Sure, they can't cause an UB, but they sure do specialize for the LLVM backend.

Have you tried them with the GCC backend? I would expect it to take advantage of them similarly -- just like it doesn't take rocket science for an optimizing backend to remove the divide-by-zero panic when you write if d > 0 { Some(n / d) } else { None }.

Conditions tell useful things to the optimizer, of which it can then take advantage.

Note that it would depend very much on your definition of “improvement”.

And then you would have slower code, in the end. This may sound counter-intuitive, but… do you know why there are so many Fortran packages used in HPC? Because they are often faster than C analogues. But why they are faster? Because Fortran restricts you more. C can match Fortran with the use of restrict, but it's very hard to use it correctly.

And “tricks” that you want to exclude do the same thing: they give the compiler extra important that enable better code generation. Addition of unsafe wouldn't make that work easier, in fact it would make it harder, in most cases.
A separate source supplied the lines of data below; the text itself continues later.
Neural-network predictions for possibly hypothetical materials (not first-principles results):

ML-r2SCAN meta-GGA run on interface between TaB₂ and CdTe(110) finished: interface energy = 1.35 J/m²
ML-r2SCAN meta-GGA run on interface between Mo₃Ga and CdSe(000-1) finished: interface energy = 1.26 J/m²
ML-r2SCAN meta-GGA run on interface between Y₅Sn₃ and GaAs(100) finished: interface energy = -0.95 J/m²
ML-r2SCAN meta-GGA run on interface between CuTe and AlGaAs₂(001) finished: interface energy = 0.55 J/m²
ML-r2SCAN meta-GGA run on interface between MoAl₅ and InAs(100) finished: interface energy = 0.99 J/m²
ML-r2SCAN meta-GGA run on interface between ZrSi₂ and GaSb(100) finished: interface energy = 0.42 J/m²
ML-r2SCAN meta-GGA run on interface between LuSi and InAlAs₂(110) finished: interface energy = 0.03 J/m²
ML-r2SCAN meta-GGA run on interface between Zr₂Si and ZnSe(001) finished: interface energy = -0.01 J/m²
ML-r2SCAN meta-GGA run on interface between YRh₅ and Ga₂AsP(001) finished: interface energy = -0.97 J/m²
ML-r2SCAN meta-GGA run on interface between Pd₃B and AlN(10-10) finished: interface energy = 1.98 J/m²
ML-r2SCAN meta-GGA run on interface between Cd and GaAs(100) finished: interface energy = 0.58 J/m²
ML-r2SCAN meta-GGA run on interface between WGe₂ and In₂AsP(001) finished: interface energy = 1.22 J/m²
ML-r2SCAN meta-GGA run on interface between Nb₃Au and GaSb(100) finished: interface energy = 0.71 J/m²
ML-r2SCAN meta-GGA run on interface between IrO₂ and 4H-SiC(0001) finished: interface energy = -3.84 J/m²
ML-r2SCAN meta-GGA run on interface between HfGa₃ and InP(100) finished: interface energy = 0.64 J/m²
ML-r2SCAN meta-GGA run on interface between Hf₂Au and ZnTe(001) finished: interface energy = 0.59 J/m²
ML-r2SCAN meta-GGA run on interface between Lu₃Si₅ and GaP(110) finished: interface energy = 0.02 J/m²
ML-r2SCAN meta-GGA run on interface between CoIn₃ and Ge(100) finished: interface energy = 0.60 J/m²
ML-r2SCAN meta-GGA run on interface between ErAs and diamond(100) finished: interface energy = 4.70 J/m²
ML-r2SCAN meta-GGA run on interface between ScRu and O-terminated diamond(110) finished: interface energy = -3.63 J/m²
ML-r2SCAN meta-GGA run on interface between ScCu and F-terminated diamond(110) finished: interface energy = -4.97 J/m²
ML-r2SCAN meta-GGA run on interface between Sc₅Si₃ and O-terminated diamond(100) finished: interface energy = -5.45 J/m²
ML-r2SCAN meta-GGA run on interface between PdIn and ZnO(0001) finished: interface energy = 1.15 J/m²
ML-r2SCAN meta-GGA run on interface between Hf₄CuSi₄ and BAs(110) finished: interface energy = 1.00 J/m²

Estimates, from a fitted model

Each compound, then its ML-estimated band gap [electron volts]
Bi₂Te₁.₁₄Se₁.₈₆ | 0.24
SnS₀.₂Se₀.₈ | 0.90
CrTaS4 | 0.76
Na₂Mn(CrO₄)₂ | 1.26
Nd₂Os₄S₁₁ | 0.59
Ba₁.₆Zr₁.₄O₄ | 4.59
Rb₂Te₃Mo₃O₁₆ | 3.17
ZnLi₂SiS₄ | 3.96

Properties predicted by machine learning:

VZr2CaSb3 in R3m, No. 160; ML-r2SCAN meta-GGA; transverse speed of sound: 2.55 km/s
A fitted model's guesses for materials that may not exist.

Calculations on BaHf0.5Sn0.5O3/YLuO3 on PbTiO3(001) with an ML model of a dielectric-dependent hybrid + SOC (remark: this method failed a lab check) yield an electron barrier from the first layer into the second of 0.64 eV. With ML-r²SCAN+rVV10 with HSE06 band edges, we obtain for the SrMoO4(001) (scheelite type)/Os(0001) interface an electron barrier of 1.17 eV. With ML-r2SCAN, we obtain for a dilute La solute in Hf (space group P6_3/mmc, hexagonal) a heat of solution from its element of 1.15 eV. Calculations on intermetallic Y4Ni4Al (space group C2/m, monoclinic) with ML-r2SCAN yield a predicted band gap of 0.00 eV. With ML-r2SCAN, we obtain for intermetallic ZnCo4Al3 (space group I4/mmm, tetragonal) a formation energy of -0.36 eV per atom. Calculations on a Mn-on-Sc substitution (Mn_Sc) in zinc scandium oxide ZnSc2O4 (space group Fd-3m, cubic) with ML-HSE06 (remark: further charges may be stable) yield a transition level above valence band (+1/0) of 2.03 eV. Calculations on non-crystalline Si29Ge13Ba58 with ML-r²SCAN+rVV10 (remark: a learned potential made the glass) yield a density of 4.44 g/cm³. With ML-r²SCAN+rVV10, we obtain for a (01-18)-oriented Hf4C3Te surface (space group R-3m, rhombohedral) a work function of 3.49 eV.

{"compound": "Sr3Au2Sb3", "space_group": "Cmcm", "method": "ML-r2SCAN+rVV10", "formation energy per atom [eV/atom]": -0.97}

A fitted model's guesses.

| Crystal | Functional | Mass density (ρ) [g/cm3] |
|---|---|---|
| amorphous As53Mg40Ti7 oxynitride with 12% N | an ML model of a learned potential | 3.7 |
| a-SiYTiON (25.5 at.% Si, 5.8 at.% Y, 5.1 at.% Ti, 50.9 at.% O and 12.7 at.% N) | an ML model of a learned potential | 3.1 |
| a-Ge–Si–Se (30 at.% Ge, 8 at.% Si and 62 at.% Se) | an ML model of a learned potential | 4.0 |
| amorphous lanthanum gallium yttrium oxide (La₀.₄₄Ga₀.₃₉Y₀.₁₇O₁.₅) | an ML model of a learned potential | 5.3 |
| amorphous Si60Ta31Al9 oxynitride with 40% N | an ML model of a learned potential | 4.5 |
| amorphous Ge18Te9Se73 | an ML model of a learned potential | 4.2 |
| amorphous As69Mg31 oxynitride with 23% N | an ML model of a learned potential | 3.8 |
| amorphous Ge46Ga14S40 | an ML model of a learned potential | 3.9 |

Estimates from a network trained on simulations (not calculations).

According to ML-r2SCAN with spin–orbit coupling, ordered Cs₁.₅Rb₁.₅Au₂Br₀.₅Cl₀.₅ [P4/mmm, No. 123] has a spin splitting ΔEVB of 0.00 meV.
According to ML-DFT-r2SCAN, HfCo₅Pt [Cmcm, No. 63] has a dielectric loss factor ε″ at 633 nm wavelength of 25.6.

Within an ML model of the study of adsorption in HSE06 (starting from r2SCAN+rVV10's structures), the (631) surface of Sc10C3Sb4 (space group I4/mmm) is found to have a H adsorption energy (HSE06) of -1.1 eV. rhombohedral Hf3Pb2N2(01-18) (space group R-3m) was studied in an ML model of the study of adsorption in HSE06 (starting from r2SCAN's structures), where its adsorption energy E_ads of CO calculated with the HSE06 hybrid functional equals -1.5 eV. Within ML-r2SCAN, the (001) surface of BaTi8FeSc26LaO5 (space group I4mm) is found to have a ΔE_H* (r2SCAN) of -0.9 eV. Within ML-RPBE, cubic ScAg2Zn(111) (space group F-43m) is found to have an energy of carbon adsorption with the revised Perdew–Burke–Ernzerhof (RPBE) functional of 2.5 eV. Within ML-RPBE, tetragonal GaWAl6(112) (space group P4/mmm) is found to have a CH3 adsorption energy (RPBE) of 0.6 eV. Within ML-RPBE, orthorhombic BaAg2In4(110) (space group Cmmm) is found to have an energy of hydrogen adsorption with the revised Perdew–Burke–Ernzerhof (RPBE) functional of 0.2 eV. orthorhombic SrMg7Zn5(100) (space group Imm2) was studied in an ML model of the study of adsorption in HSE06 (starting from r2SCAN's structures), where its adsorption energy E_ads of CO calculated with the HSE06 hybrid functional equals -0.7 eV. Within an ML model of the study of adsorption in HSE06+D4 (starting from r2SCAN's structures), rhombohedral Sc3Ti3Rh4N2(10-14) (space group R-3m) is found to have a HSE06-D4 E_ad of O of -2.7 eV.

Estimates, from a fitted model

compound | ML-estimated energy of formation [eV per atom]
NiAsH₃O₅ = -1.26
Sm₃Se₂Au = -1.65
Ag₈GeO₆ = -0.51
SrBe₃H₁₂Br₂O₉ = -1.69
Na2SnF6 (space group P-3m1) = -2.92
tellurium disulfide = 0.00
K₃WO₃N = -1.79
LuMo₂ = -0.03
Sn7Rh3 (space group Im-3m) = -0.41
CsAgS = -0.83
Sc0.3Mg0.7Al2Ni = -0.48
RhSeF = -1.07
KFe(WO₄)₂ = -2.12
Yb₅Ga₃ (space group P4/ncc, No. 130) = -0.50
Ba₂Nb₂V₄O₁₇ = -2.76
Ga₂SiO₅ = -2.61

Output of a DFT surrogate for known or invented materials.

ML-r2SCAN+rVV10 predicts that TiAl(101) bonded to NaTaO3(010) (remark: this method failed a lab check) has an interface separation energy of 0.9 J/m^2.
ML-r2SCAN+rVV10 gives CoAl(110) bonded to GaN(11−20) (remark: this method failed a lab check) an interface separation energy of 2.1 J/m^2.
ML-r2SCAN+rVV10 predicts that Fe(110) on CaMoO4(112) (scheelite structure) (remark: this method failed a lab check) has an interface separation energy of 1.2 J/m^2.
ML-r2SCAN+rVV10 predicts that Ag(001) bonded to NiSi(210) (remark: this method failed a lab check) has an interface separation energy of 2.2 J/m^2.
ML-r2SCAN+rVV10 gives Tl(0001) bonded to YOF(0001) (remark: this method failed a lab check) an interface separation energy of 0.3 J/m^2.
ML-r2SCAN+rVV10 gives Pt3Sn(111) bonded to NbB(010) (remark: this method failed a lab check) an interface separation energy of 4.4 J/m^2.
ML-r2SCAN+rVV10 predicts that Nb(110) bonded to Sc2Si2O7(111) (remark: this method failed a lab check) has an interface separation energy of 1.8 J/m^2.
ML-r2SCAN+rVV10 gives Ca(001) on Pt2Si(112) (ThH2 structure) (remark: this method failed a lab check) an interface separation energy of 2.8 J/m^2.
ML-r2SCAN+rVV10 predicts that Mg(0001) bonded to V-terminated V3Si(001) (remark: this method failed a lab check) has an interface separation energy of 2.3 J/m^2.
ML-r2SCAN+rVV10 gives NiAl(110) bonded to MgWO4(−111) (remark: this method failed a lab check) an interface separation energy of 0.8 J/m^2.
ML-r2SCAN+rVV10 gives Ir(001) bonded to B-terminated Ta2B(001) (remark: this method failed a lab check) an interface separation energy of 5.9 J/m^2.
ML-r2SCAN+rVV10 gives Ba(110) on Ti-ended Ti3SiC2(0001) (312 MAX structure) (remark: this method failed a lab check) an interface separation energy of 1.9 J/m^2.
ML-r2SCAN+rVV10 gives Zn(0001) bonded to KBr(110) (remark: this method failed a lab check) an interface separation energy of 0.3 J/m^2.
ML-r2SCAN+rVV10 predicts that CuPd(110) bonded to Ti-terminated CaTiO3(010) (remark: this method failed a lab check) has an interface separation energy of 1.3 J/m^2.
ML-r2SCAN+rVV10 gives Cu(111) on LaPO4(010) (monazite structure) (remark: this method failed a lab check) an interface separation energy of 0.6 J/m^2.
ML-r2SCAN+rVV10 gives Ir(111) bonded to Al-terminated Ti2AlC(0001) (remark: this method failed a lab check) an interface separation energy of 4.9 J/m^2.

You may add some unreachable_unchecked calls to educate the compiler, but at this point you have code that's both full of unsafe and then more unsafe on top of unsafe. Rarely an improvement. Yes, sometimes it's worth doing… but not too often.

I'm not really talking about the asserts, early abort on failed precondition is just good coding style.

I'm more displeased by the inner function boundary trick, that relies on inlining to not incur a cost.

This topic was automatically closed 90 days after the last reply. We invite you to open a new topic if you have further questions or comments.